The suggestion that the Federal Government might extend its guarantee to managed funds in return for the funds becoming banks is, as Glenn Dyer has observed for Crikey, sheer bunkum.
On the lender side, this sector of the finance industry largely arose to make money out of lending practices or financial products that were too adventurous for banks themselves.
On the “depositor” side, investors in these companies knew full well that they weren’t making deposits that can be withdrawn at call—as with a bank—but investments.
One consequence of this non-bank behaviour was that managed funds weren’t required to keep on hand the idle funds that banks must to meet the possibility of depositors withdrawing their funds at will. This of course increased the potential upside—less idle funds, therefore higher potential returns. When the economy was booming, this freedom from the prudential limits of a bank was a winner for both the companies and their investors—the sacrifice of liquidity was rewarded with higher returns.
But now, in the midst of this financial crisis, investors are willing to sacrifice returns to get liquidity—only whoops, managed funds aren’t liquid because…
You get the drift.
If times were normal, then the government could happily stand by when the odd managed fund suffered a run, and had to freeze redemptions. But now that eight major fund managers have frozen $12 billion in funds, standing by doesn’t seem an option.

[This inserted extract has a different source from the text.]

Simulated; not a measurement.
{"material": "amorphous SiO₂/largely crystalline HfO₂ with an oxide layer of 75% B and 25% Sn", "family": "dipole layers between amorphous silica and largely crystalline hafnia", "design": {"dopant": "Sn", "codopant": "B", "share": 75}, "added_cations_1e14_per_cm2": {"B": 5.44, "Sn": 1.81}, "method": "Learned potentials made this structure. NEP89 quenched the two films, and PET-MAD relaxed them, and then, with every mass set to 25 u, melted the middle of the stack at 5000 K, held it at 3200 K for 4.5 ps, cooled it to 1400 K in 9 ps and then to 100 K, and relaxed it. r²SCAN at 500 eV (PAW, Γ point, dipole correction) then relaxed it for up to 12 steps, towards 0.12 eV/Å. Atoms tagged 0 stayed where the potentials put them, and those tagged 2 moved as one body. The undoped stacks' and crystalline oxides' values were calculated beforehand in the DFT code, with the same PAW files. A threshold shift is the vacuum step of a blank, which is the same stack with a layer of HfO₂, less this stack's.", "check_against_measurements": "This method missed its check: for six elements, differences between mean shifts were 0.32 V off, where 0.25 was allowed and predicting no change gives 0.44. That supports a large change's direction, and not its size. The other quantities are unchecked. No measured shift was compared for B. No measured shift was compared for Sn.", "limits": "There is no silicon channel, gate metal or fixed charge, and the layer was put at the interface by hand. The potentials have no explicit long-range electrostatics. PET-MAD's energies favour large dipoles more than r²SCAN's do, so it probably exaggerates differences between layers. The slab's free faces can set its gap. The melt's height is fixed by an assumed volume for each oxide, which the added thickness mostly repeats.", "note": "This is one small glass. Its step scatters from glass to glass by 0.6 to 1.2 V, depending on the layer, so only the mean of many is a prediction. A state's shares are as the DFT code divides it among the atoms, and another division would give other shares.", "zero_of_the_shifts": "The blank only adds HfO₂ to HfO₂, which should shift nothing, yet its vacuum step lies 0.26 ± 0.05 V from that of the stack with no layer, for an unknown cause. So the zero of these shifts is unsure by about that much, and those from the blank were mostly more negative than the measured ones. This layer's mean shift is negative from the blank and positive from the stack with no layer, so the calculation doesn't show which way it moves a threshold.", "threshold_shift_of_all_cells_V": {"mean": -0.013, "standard_error": 0.08, "cells": 111, "mean_from_the_stack_with_no_layer": 0.24}, "left_out_of_the_mean_because": "the gap was under 0.2 eV", "r2SCAN": {"vacuum_step_hafnia_less_silica_eV": -1.235, "slab_gap_eV": 0.022, "highest_filled_state_shares": {"O": 0.65, "Si": 0.01, "Hf": 0.02, "B": 0.01, "Sn": 0.31}, "lowest_empty_state_shares": {"O": 0.81, "Si": 0.0, "Hf": 0.03, "B": 0.01, "Sn": 0.15}, "threshold_shift_V": 0.487, "largest_force_left_eV_per_angstrom": 0.1, "dopants": {"B": {"effective_coordination_number": 2.94, "oxygen_bond_angstrom": 1.37, "share_of_its_oxygens_on_Si": 0.29, "share_of_its_oxygens_on_Hf": 0.59}, "Sn": {"effective_coordination_number": 3.83, "oxygen_bond_angstrom": 2.025, "share_of_its_oxygens_on_Si": 0.71, "share_of_its_oxygens_on_Hf": 0.0}}, "Si_O_Si_bridges": 43, "oxygens_on_one_Si": 10, "O_O_bonds": 0}, "structure_from_the_learned_potentials": {"cell_angstrom": [10.5, 10.5, 29.0], "elements": "O Si Si O Si Si O O O O O O O O Si Si O Si O O Si O Si O O O O O O O O O Si Si Si Si O Si O O O O O O O O O Si Si Si O O Si O Si Si Si O O Si O Si O O O O O O O O Si O O O O Hf O Hf Hf O O Hf O O Hf O O O O O O O O O Hf O O O O Hf Hf O Hf Hf Hf O O Hf O Hf O O Hf Hf Hf O Hf O Hf Hf O Hf O O O O O O O O O O O O Hf O O Hf O O Hf Hf O O B O O O B B O B O Sn O B O O O Sn O B O O O", "tags": "001111010100100111101010100001111000001110011111100001000101111000001001212112212111211222221112121212211222212222211212111111122121111222211212111111111111111111111", "positions_angstrom": [[3.792, 8.636, 7.801], [7.759, 6.128, 6.068], [9.86, 1.185, 9.594], [5.571, 9.612, 12.422], [0.068, 8.733, 9.116], [2.142, 9.537, 11.248], [2.529, 9.743, 5.872], [4.193, 5.264, 10.035], [0.84, 8.974, 7.675], [9.683, 7.356, 9.153], [9.82, 1.981, 8.204], [0.315, 0.647, 6.184], [1.175, 8.653, 10.288], [5.934, 2.507, 5.778], [5.158, 8.145, 8.542], [5.859, 0.725, 12.204], [8.296, 3.484, 12.067], [3.155, 1.211, 9.226], [4.669, 1.642, 12.818], [5.305, 6.587, 8.16], [0.721, 0.761, 13.478], [7.894, 6.068, 7.679], [4.629, 5.375, 11.617], [7.062, 10.428, 5.732], [2.734, 2.629, 9.915], [6.581, 5.103, 5.62], [7.075, 1.338, 7.93], [5.059, 8.904, 5.495], [7.426, 7.683, 5.659], [5.16, 8.518, 10.073], [3.21, 8.52, 11.905], [6.053, 0.83, 10.577], [8.051, 3.424, 10.466], [0.003, 4.905, 6.207], [1.467, 10.311, 6.957], [2.9, 5.617, 6.001], [6.392, 8.9, 7.8], [5.436, 4.038, 6.085], [3.354, 4.902, 12.563], [5.161, 6.87, 12.008], [6.598, 3.188, 9.731], [0.161, 3.307, 6.054], [8.515, 2.015, 5.881], [5.691, 4.283, 12.129], [1.265, 10.148, 12.451], [8.626, 1.887, 10.309], [1.668, 2.069, 13.451], [8.454, 2.234, 13.126], [6.098, 1.699, 9.207], [7.073, 1.446, 6.311], [10.377, 5.223, 7.806], [4.625, 1.343, 8.509], [3.629, 8.592, 6.165], [8.715, 4.792, 9.814], [6.535, 8.962, 6.161], [9.963, 1.967, 6.584], [4.356, 5.309, 8.425], [1.048, 4.517, 14.208], [9.2, 5.596, 5.486], [1.69, 3.155, 14.687], [3.054, 0.057, 10.365], [4.806, 8.408, 11.653], [9.676, 10.078, 9.404], [1.372, 5.433, 5.533], [4.016, 4.548, 5.414], [2.956, 5.472, 7.627], [5.168, 4.098, 7.701], [2.117, 0.875, 8.03], [0.858, 0.165, 15.027], [3.246, 7.139, 5.593], [9.157, 5.873, 8.659], [7.205, 1.206, 12.968], [4.289, 7.465, 23.586], [7.883, 1.058, 19.841], [0.792, 10.279, 23.541], [5.948, 0.279, 19.545], [4.347, 9.352, 19.974], [0.791, 3.659, 22.051], [4.292, 8.911, 22.064], [0.88, 1.06, 19.726], [6.043, 5.074, 21.569], [2.534, 5.054, 19.369], [9.694, 3.738, 18.123], [8.073, 7.173, 16.367], [4.29, 3.658, 22.053], [9.554, 1.232, 17.924], [9.564, 8.896, 18.045], [6.043, 10.324, 21.579], [0.79, 5.025, 23.526], [7.789, 10.278, 23.54], [7.793, 5.026, 23.526], [2.541, 5.073, 21.57], [7.775, 3.943, 19.896], [8.818, 4.999, 15.737], [2.528, 10.26, 19.387], [7.788, 2.221, 23.582], [4.902, 0.93, 16.466], [7.788, 7.466, 23.585], [6.357, 9.908, 17.709], [6.04, 6.321, 23.156], [7.601, 8.077, 18.108], [4.289, 2.219, 23.584], [0.791, 8.913, 22.066], [0.781, 2.46, 18.283], [8.035, 2.529, 18.388], [2.542, 2.544, 21.769], [9.541, 7.798, 21.774], [7.791, 8.912, 22.065], [9.54, 10.325, 21.584], [5.814, 5.442, 19.386], [6.04, 7.798, 21.773], [2.54, 10.325, 21.582], [9.54, 6.32, 23.156], [9.539, 1.077, 23.165], [2.54, 6.32, 23.156], [0.762, 9.046, 19.958], [9.516, 5.226, 19.436], [0.791, 2.221, 23.581], [9.563, 10.39, 19.455], [6.04, 1.074, 23.163], [1.713, 0.734, 17.293], [0.75, 7.661, 18.316], [0.882, 2.389, 15.933], [6.056, 2.136, 18.626], [0.851, 3.814, 19.951], [5.285, 4.516, 17.489], [3.927, 1.159, 19.061], [9.54, 2.546, 21.77], [4.295, 10.277, 23.538], [7.846, 6.4, 19.33], [4.292, 5.024, 23.526], [4.335, 3.983, 19.928], [2.43, 8.767, 18.028], [2.568, 3.448, 18.0], [3.96, 7.42, 17.499], [9.541, 5.073, 21.569], [6.039, 2.545, 21.77], [7.789, 3.66, 22.052], [2.541, 7.799, 21.774], [7.558, 3.142, 16.586], [4.393, 2.511, 17.603], [2.54, 1.076, 23.164], [5.851, 7.126, 18.143], [0.791, 7.465, 23.585], [8.907, 6.126, 16.496], [4.041, 6.443, 19.49], [0.716, 6.353, 19.793], [0.722, 1.527, 10.381], [8.279, 3.743, 15.624], [1.471, 2.72, 10.503], [4.434, 6.18, 15.99], [1.174, 0.974, 16.084], [5.64, 4.291, 15.131], [4.622, 3.466, 13.65], [3.264, 3.178, 15.136], [5.118, 5.045, 16.149], [0.97, 3.783, 11.098], [7.703, 9.128, 19.921], [4.571, 9.044, 16.434], [1.229, 5.414, 12.358], [2.209, 6.269, 17.7], [5.239, 10.142, 16.774], [9.882, 6.242, 17.524], [8.569, 3.008, 14.506], [9.734, 1.221, 13.052]]}, "structure_after_r2SCAN": {"cell_angstrom": [10.5, 10.5, 29.0], "elements": "O Si Si O Si Si O O O O O O O O Si Si O Si O O Si O Si O O O O O O O O O Si Si Si Si O Si O O O O O O O O O Si Si Si O O Si O Si Si Si O O Si O Si O O O O O O O O Si O O O O Hf O Hf Hf O O Hf O O Hf O O O O O O O O O Hf O O O O Hf Hf O Hf Hf Hf O O Hf O Hf O O Hf Hf Hf O Hf O Hf Hf O Hf O O O O O O O O O O O O Hf O O Hf O O Hf Hf O O B O O O B B O B O Sn O B O O O Sn O B O O O", "tags": "001111010100100111101010100001111000001110011111100001000101111000001001212112212111211222221112121212211222212222211212111111122121111222211212111111111111111111111", "positions_angstrom": [[3.792, 8.636, 7.801], [7.759, 6.128, 6.068], [9.849, 1.169, 9.58], [5.594, 9.518, 12.42], [0.077, 8.706, 9.101], [2.188, 9.437, 11.169], [2.529, 9.743, 5.872], [4.159, 5.237, 10.028], [0.84, 8.974, 7.675], [9.667, 7.353, 9.16], [9.82, 1.981, 8.204], [0.315, 0.647, 6.184], [1.218, 8.544, 10.234], [5.934, 2.507, 5.778], [5.158, 8.145, 8.542], [5.826, 0.624, 12.155], [8.257, 3.458, 12.043], [3.165, 1.18, 9.214], [4.576, 1.476, 12.773], [5.305, 6.587, 8.16], [0.661, 0.695, 13.28], [7.894, 6.068, 7.679], [4.63, 5.295, 11.583], [7.062, 10.428, 5.732], [2.746, 2.589, 9.952], [6.581, 5.103, 5.62], [7.075, 1.338, 7.93], [5.059, 8.904, 5.495], [7.426, 7.683, 5.659], [5.193, 8.465, 10.086], [3.231, 8.419, 11.865], [6.045, 0.772, 10.548], [8.034, 3.414, 10.434], [0.003, 4.905, 6.207], [1.467, 10.311, 6.957], [2.9, 5.617, 6.001], [6.392, 8.9, 7.8], [5.436, 4.038, 6.085], [3.31, 4.822, 12.511], [5.182, 6.764, 12.014], [6.577, 3.167, 9.726], [0.161, 3.307, 6.054], [8.515, 2.015, 5.881], [5.602, 4.118, 12.066], [1.286, 10.083, 12.325], [8.609, 1.871, 10.289], [1.567, 2.048, 13.286], [8.43, 2.14, 13.013], [6.096, 1.678, 9.193], [7.073, 1.446, 6.311], [10.377, 5.223, 7.806], [4.625, 1.343, 8.509], [3.629, 8.592, 6.165], [8.709, 4.782, 9.811], [6.535, 8.962, 6.161], [9.963, 1.967, 6.584], [4.356, 5.309, 8.425], [0.971, 4.49, 14.119], [9.2, 5.596, 5.486], [1.553, 3.077, 14.561], [3.083, -0.01, 10.32], [4.834, 8.308, 11.65], [9.712, 10.059, 9.435], [1.372, 5.433, 5.533], [4.016, 4.548, 5.414], [2.956, 5.472, 7.627], [5.168, 4.098, 7.701], [2.117, 0.875, 8.03], [0.748, 0.088, 14.82], [3.246, 7.139, 5.593], [9.157, 5.873, 8.659], [7.127, 1.182, 12.934], [3.77, 7.341, 23.263], [7.387, 0.975, 19.489], [0.273, 10.156, 23.218], [5.454, 0.183, 19.241], [3.842, 9.196, 19.592], [0.272, 3.536, 21.728], [3.773, 8.787, 21.741], [0.356, 0.968, 19.445], [5.524, 4.951, 21.246], [2.012, 4.974, 19.091], [9.195, 3.658, 17.791], [7.579, 7.071, 16.056], [3.771, 3.535, 21.73], [9.094, 1.141, 17.591], [9.049, 8.791, 17.737], [5.524, 10.201, 21.256], [0.271, 4.901, 23.203], [7.27, 10.155, 23.218], [7.274, 4.902, 23.203], [2.022, 4.95, 21.247], [7.227, 3.85, 19.519], [8.428, 4.96, 15.358], [2.033, 10.173, 19.092], [7.269, 2.097, 23.259], [4.305, 0.754, 16.252], [7.269, 7.342, 23.262], [5.836, 9.762, 17.402], [5.521, 6.197, 22.833], [7.086, 7.981, 17.82], [3.77, 2.095, 23.261], [0.272, 8.789, 21.743], [0.276, 2.38, 18.032], [7.538, 2.428, 18.017], [2.022, 2.421, 21.446], [9.022, 7.674, 21.452], [7.272, 8.788, 21.742], [9.02, 10.201, 21.262], [5.38, 5.304, 19.088], [5.521, 7.674, 21.45], [2.021, 10.202, 21.259], [9.021, 6.196, 22.833], [9.02, 0.954, 22.842], [2.021, 6.197, 22.833], [0.263, 8.954, 19.625], [9.017, 5.123, 19.141], [0.272, 2.098, 23.258], [9.061, 10.3, 19.144], [5.521, 0.95, 22.84], [1.406, 0.681, 17.126], [0.244, 7.587, 18.019], [0.647, 2.305, 15.706], [5.58, 2.003, 18.212], [0.316, 3.728, 19.636], [4.808, 4.381, 17.202], [3.47, 1.093, 18.917], [9.021, 2.422, 21.448], [3.776, 10.153, 23.215], [7.369, 6.314, 19.026], [3.773, 4.901, 23.204], [3.846, 3.857, 19.588], [1.922, 8.682, 17.702], [2.051, 3.384, 17.75], [3.453, 7.33, 17.258], [9.022, 4.95, 21.246], [5.52, 2.422, 21.447], [7.27, 3.536, 21.729], [2.022, 7.676, 21.451], [7.146, 3.094, 16.189], [3.836, 2.404, 17.376], [2.022, 0.952, 22.841], [5.363, 6.975, 17.815], [0.272, 7.342, 23.262], [8.451, 6.054, 16.163], [3.583, 6.307, 19.205], [0.205, 6.259, 19.482], [0.712, 1.524, 10.373], [8.046, 3.645, 15.349], [1.468, 2.692, 10.465], [3.877, 6.041, 15.75], [0.952, 0.905, 15.881], [5.378, 4.428, 14.872], [4.51, 3.288, 13.543], [3.117, 3.038, 15.068], [4.682, 4.986, 15.918], [0.903, 3.788, 11.001], [7.182, 9.037, 19.592], [4.089, 8.882, 16.064], [1.291, 5.274, 12.295], [1.721, 6.175, 17.425], [4.726, 9.981, 16.494], [9.398, 6.158, 17.198], [8.646, 2.807, 14.442], [9.677, 1.105, 12.819]]}, "run_times": ["melt and quench of 2 cells with the learned potential PET-MAD, 64 runs (165 atoms): 3,891 to 7,274 s each on 4 vCPUs (AMD EPYC).", "r²SCAN relaxation, 127 runs (165 atoms): 132 to 909 s each on 16 vCPUs (AMD EPYC, Intel Xeon).", "HSE06 single point, 4 runs (165 atoms): 714 to 772 s each on 16 vCPUs (Intel Xeon)."]}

However, it may be a more sensible strategy that the offer to convert managed funds to banks. After all, it takes more than the wave of a magic wand to make this transition.
Becoming banks might require the funds to give up the investment strategies that have defined them to date. There is little chance that any of these funds would immediately meet Basel II risk capital requirements, for example. What should they then do? Call in the loans that are outside the pale allowed to banks? This would surely precipitate what the funds and the government are trying to avoid: the funds calling in their loans to meet redemption demands, and thus bringing many commercial construction projects to a halt (not to mention stuffing up insurance contracts a la HIH, given AXA’s insurance business).
Nor are the funds likely to have on hand the hundreds of millions of dollars of cash needed to convert investor funds to at call deposits. They’d likely have to borrow these from the RBA—dramatically increasing their idle balances and cost of funds at a time their business model was suddenly driven from adventurous to conservative.
The government has been making policy on the run during this crisis, which is the only way it can behave when the situation itself is unprecedented: there is no “how to” manual for coping with any financial crisis, let alone one of this magnitude.
Often those policies have seemed sensible, and may well prove to be so with the benefit of a far distant hindsight. The guarantee of bank deposits surely fits that bill, because the very last thing we want is a run on the banks.
But this policy suggestion may be one that is best retracted. After all, the managed funds haven’t collapsed: they are still paying dividends to investors—all they’re not able to do is to return investors capital to them immediately.
The funds are also in a legitimate position to freeze redemptions, while still meeting their dividend payment obligations. These “market-based funds” differ from shares, in that most of those who invested in them did so for the income stream rather than capital gain. A case-by-case approach to assessing alleged special needs to withdraw capital is feasible.
That may not always be possible, of course—if the economy turns sharply for the worse, many of the investments made by managed funds will sour and investors will actually lose their money, rather than simply having to tolerate their illiquidity. Losses then will be unavoidable.
Standing by would then still be the best option. Greenspan’s proclivity to rescue investors from every last market collapse is part of the reason why we’re now in the biggest collapse since The Really Big One. The real pain inflicted back then caused a fundamental shift people’s attitudes to finance—which we have since forgotten. Re-learning that lesson may once again require some pain.